_WORK INSTRUCTION_
Using the text below about dance in the Bay Area, mark each statement yes or no according to whether it agrees with the text, and quote exactly the words that decide it: (a) San Francisco Ballet rehearsed in a converted garage; (b) the narrator learned of the Bryant Street Studio from the bongo drummer's girlfriend; (c) Margaret Jenkins' own company sprang from the studio in 1975.

_SELECTED TEXT_
══════

Dance in the Bay Area was almost as sleepy as Market Street. San Francisco Ballet rehearsed somewhere out in the Sunset in a converted garage, while the best Martha Graham instructors were sequestered at UC Berkeley, where you had to be enrolled to take a class. I went to one studio after another trying to find a facsimile of New York-level dance, only to be stunned by the popping tendons and bulging muscles of badly trained bodies in pink tights. Then the girlfriend of one of my roommates (the sax player as opposed to the bongo drummer) told me about a new studio in the Mission, out among the warehouses on Bryant Street, called, simply, the Bryant Street Studio. I rode the bus there the next day.
Although Margaret Jenkins has only recently begun to describe her approach to dance as laboratorylike, the studio she founded on Bryant Street was always an experimental place for serious performers to study together and make dance. It also became a spawning ground for new choreographers, composers, and visual artists. Jenkins' own company sprang from it in 1973.

══════

_STUDY MATERIAL_

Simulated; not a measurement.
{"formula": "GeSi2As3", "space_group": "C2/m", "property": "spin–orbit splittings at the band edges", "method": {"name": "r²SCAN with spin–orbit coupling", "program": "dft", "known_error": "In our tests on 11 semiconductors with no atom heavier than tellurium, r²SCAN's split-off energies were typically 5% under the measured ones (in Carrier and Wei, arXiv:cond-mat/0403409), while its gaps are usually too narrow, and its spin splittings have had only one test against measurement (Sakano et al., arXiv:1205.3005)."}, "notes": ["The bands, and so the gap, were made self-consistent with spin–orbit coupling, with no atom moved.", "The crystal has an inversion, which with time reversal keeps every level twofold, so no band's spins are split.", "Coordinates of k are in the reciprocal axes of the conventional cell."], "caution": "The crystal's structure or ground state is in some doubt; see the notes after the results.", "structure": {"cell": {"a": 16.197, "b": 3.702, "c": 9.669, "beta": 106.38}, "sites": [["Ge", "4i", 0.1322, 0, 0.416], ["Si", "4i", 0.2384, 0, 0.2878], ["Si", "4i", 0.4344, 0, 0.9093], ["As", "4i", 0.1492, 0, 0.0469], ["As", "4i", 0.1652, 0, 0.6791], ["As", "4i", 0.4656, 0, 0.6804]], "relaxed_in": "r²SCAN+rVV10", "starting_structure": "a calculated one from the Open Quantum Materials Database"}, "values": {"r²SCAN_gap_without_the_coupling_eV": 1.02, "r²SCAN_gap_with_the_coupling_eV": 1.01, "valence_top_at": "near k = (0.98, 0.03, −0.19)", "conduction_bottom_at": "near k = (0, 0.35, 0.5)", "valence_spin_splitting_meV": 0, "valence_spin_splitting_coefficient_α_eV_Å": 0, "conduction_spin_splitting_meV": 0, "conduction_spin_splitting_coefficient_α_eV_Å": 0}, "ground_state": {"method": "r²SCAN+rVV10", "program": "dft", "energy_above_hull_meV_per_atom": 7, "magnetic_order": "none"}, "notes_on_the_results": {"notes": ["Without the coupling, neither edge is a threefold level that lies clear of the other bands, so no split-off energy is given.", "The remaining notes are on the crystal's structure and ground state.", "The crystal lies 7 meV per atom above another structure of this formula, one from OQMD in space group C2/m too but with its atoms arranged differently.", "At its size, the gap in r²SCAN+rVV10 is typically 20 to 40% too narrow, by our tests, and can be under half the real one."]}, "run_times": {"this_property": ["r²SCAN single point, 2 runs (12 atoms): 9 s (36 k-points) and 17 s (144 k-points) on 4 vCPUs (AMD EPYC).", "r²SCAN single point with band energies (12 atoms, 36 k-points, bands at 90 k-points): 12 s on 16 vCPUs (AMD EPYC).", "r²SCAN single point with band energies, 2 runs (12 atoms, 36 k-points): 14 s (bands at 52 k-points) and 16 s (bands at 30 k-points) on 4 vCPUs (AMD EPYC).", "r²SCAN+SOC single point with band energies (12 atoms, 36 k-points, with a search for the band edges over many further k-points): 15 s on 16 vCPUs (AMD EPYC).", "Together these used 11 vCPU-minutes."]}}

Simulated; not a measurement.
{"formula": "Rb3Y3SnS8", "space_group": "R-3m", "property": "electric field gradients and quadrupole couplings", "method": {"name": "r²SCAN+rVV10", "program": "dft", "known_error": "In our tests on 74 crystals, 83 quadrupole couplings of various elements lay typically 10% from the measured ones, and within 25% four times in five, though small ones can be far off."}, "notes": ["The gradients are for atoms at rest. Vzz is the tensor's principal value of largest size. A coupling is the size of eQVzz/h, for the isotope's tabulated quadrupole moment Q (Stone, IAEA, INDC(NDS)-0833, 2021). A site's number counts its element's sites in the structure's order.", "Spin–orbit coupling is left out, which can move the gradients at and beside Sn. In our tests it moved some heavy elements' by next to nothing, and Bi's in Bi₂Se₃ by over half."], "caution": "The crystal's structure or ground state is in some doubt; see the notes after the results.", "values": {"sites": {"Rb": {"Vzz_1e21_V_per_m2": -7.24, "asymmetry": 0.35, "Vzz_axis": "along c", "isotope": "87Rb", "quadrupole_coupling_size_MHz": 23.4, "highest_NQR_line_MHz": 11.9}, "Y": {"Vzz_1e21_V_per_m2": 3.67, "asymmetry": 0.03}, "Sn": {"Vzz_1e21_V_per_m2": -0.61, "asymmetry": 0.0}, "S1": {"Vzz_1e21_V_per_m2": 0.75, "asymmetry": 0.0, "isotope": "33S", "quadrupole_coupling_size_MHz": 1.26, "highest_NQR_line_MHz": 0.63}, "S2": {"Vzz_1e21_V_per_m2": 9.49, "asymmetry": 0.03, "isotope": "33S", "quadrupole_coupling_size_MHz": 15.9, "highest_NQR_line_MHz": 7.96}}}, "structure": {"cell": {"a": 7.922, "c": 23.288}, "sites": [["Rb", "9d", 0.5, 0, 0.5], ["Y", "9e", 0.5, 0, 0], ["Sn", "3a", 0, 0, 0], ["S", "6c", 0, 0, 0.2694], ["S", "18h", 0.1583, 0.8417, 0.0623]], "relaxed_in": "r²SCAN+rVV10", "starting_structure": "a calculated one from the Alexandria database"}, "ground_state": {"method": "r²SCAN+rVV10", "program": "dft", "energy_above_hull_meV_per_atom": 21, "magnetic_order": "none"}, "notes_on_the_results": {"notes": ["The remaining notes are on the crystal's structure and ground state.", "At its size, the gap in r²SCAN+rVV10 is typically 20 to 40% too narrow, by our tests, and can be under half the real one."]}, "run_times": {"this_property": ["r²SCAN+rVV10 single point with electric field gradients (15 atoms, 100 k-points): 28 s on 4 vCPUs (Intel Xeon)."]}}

══════

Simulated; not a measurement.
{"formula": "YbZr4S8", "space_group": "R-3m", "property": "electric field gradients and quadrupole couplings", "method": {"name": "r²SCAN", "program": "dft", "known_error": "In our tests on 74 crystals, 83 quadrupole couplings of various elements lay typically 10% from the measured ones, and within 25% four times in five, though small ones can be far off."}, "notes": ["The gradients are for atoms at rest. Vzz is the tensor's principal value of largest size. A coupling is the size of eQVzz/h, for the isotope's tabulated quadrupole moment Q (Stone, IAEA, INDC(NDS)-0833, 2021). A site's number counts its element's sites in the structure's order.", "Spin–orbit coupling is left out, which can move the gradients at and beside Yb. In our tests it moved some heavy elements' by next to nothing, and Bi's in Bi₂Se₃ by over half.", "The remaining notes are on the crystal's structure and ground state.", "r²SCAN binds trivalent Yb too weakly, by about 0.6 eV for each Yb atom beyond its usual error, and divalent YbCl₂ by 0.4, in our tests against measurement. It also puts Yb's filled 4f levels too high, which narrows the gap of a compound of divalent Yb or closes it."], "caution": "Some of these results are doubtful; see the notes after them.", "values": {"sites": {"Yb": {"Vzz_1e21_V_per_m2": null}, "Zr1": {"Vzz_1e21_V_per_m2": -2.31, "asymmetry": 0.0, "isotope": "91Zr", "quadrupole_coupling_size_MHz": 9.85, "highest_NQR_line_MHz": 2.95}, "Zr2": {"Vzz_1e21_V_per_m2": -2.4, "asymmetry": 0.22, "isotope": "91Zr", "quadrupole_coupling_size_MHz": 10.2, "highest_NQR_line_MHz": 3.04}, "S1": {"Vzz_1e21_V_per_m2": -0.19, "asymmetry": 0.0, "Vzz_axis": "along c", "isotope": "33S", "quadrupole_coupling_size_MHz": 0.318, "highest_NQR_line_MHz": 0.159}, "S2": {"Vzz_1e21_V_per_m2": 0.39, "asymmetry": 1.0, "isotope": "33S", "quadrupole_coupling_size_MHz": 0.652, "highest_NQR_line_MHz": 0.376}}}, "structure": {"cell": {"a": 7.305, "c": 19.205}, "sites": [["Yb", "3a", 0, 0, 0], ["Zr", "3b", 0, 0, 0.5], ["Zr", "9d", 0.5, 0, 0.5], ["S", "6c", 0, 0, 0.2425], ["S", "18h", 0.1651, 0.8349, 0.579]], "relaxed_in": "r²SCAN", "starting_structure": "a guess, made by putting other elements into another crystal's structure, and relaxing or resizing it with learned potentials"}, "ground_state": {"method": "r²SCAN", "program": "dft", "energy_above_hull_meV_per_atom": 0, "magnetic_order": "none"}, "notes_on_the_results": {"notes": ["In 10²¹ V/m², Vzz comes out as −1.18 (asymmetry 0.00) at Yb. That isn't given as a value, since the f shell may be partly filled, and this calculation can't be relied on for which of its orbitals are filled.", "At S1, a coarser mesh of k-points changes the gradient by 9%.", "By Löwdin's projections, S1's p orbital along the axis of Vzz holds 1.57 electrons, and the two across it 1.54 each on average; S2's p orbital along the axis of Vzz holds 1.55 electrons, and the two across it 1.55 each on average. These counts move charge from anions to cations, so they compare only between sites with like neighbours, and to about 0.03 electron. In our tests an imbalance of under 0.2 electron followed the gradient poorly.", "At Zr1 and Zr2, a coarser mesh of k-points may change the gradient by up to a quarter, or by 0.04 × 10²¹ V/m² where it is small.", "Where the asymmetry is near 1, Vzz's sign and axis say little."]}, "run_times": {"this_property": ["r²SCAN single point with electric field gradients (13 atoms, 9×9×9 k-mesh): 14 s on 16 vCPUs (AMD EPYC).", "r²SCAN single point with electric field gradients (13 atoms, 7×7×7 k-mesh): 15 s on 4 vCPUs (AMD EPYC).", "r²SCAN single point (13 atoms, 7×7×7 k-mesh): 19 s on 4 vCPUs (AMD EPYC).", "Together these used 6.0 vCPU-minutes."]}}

══════

_ANSWER BOX_
(a) Yes: "San Francisco Ballet rehearsed somewhere out in the Sunset in a converted garage"
(b) No: "the girlfriend of one of my roommates (the sax player as opposed to the bongo drummer) told me about a new studio in the Mission"
(c) No: "Jenkins' own company sprang from it in 1973"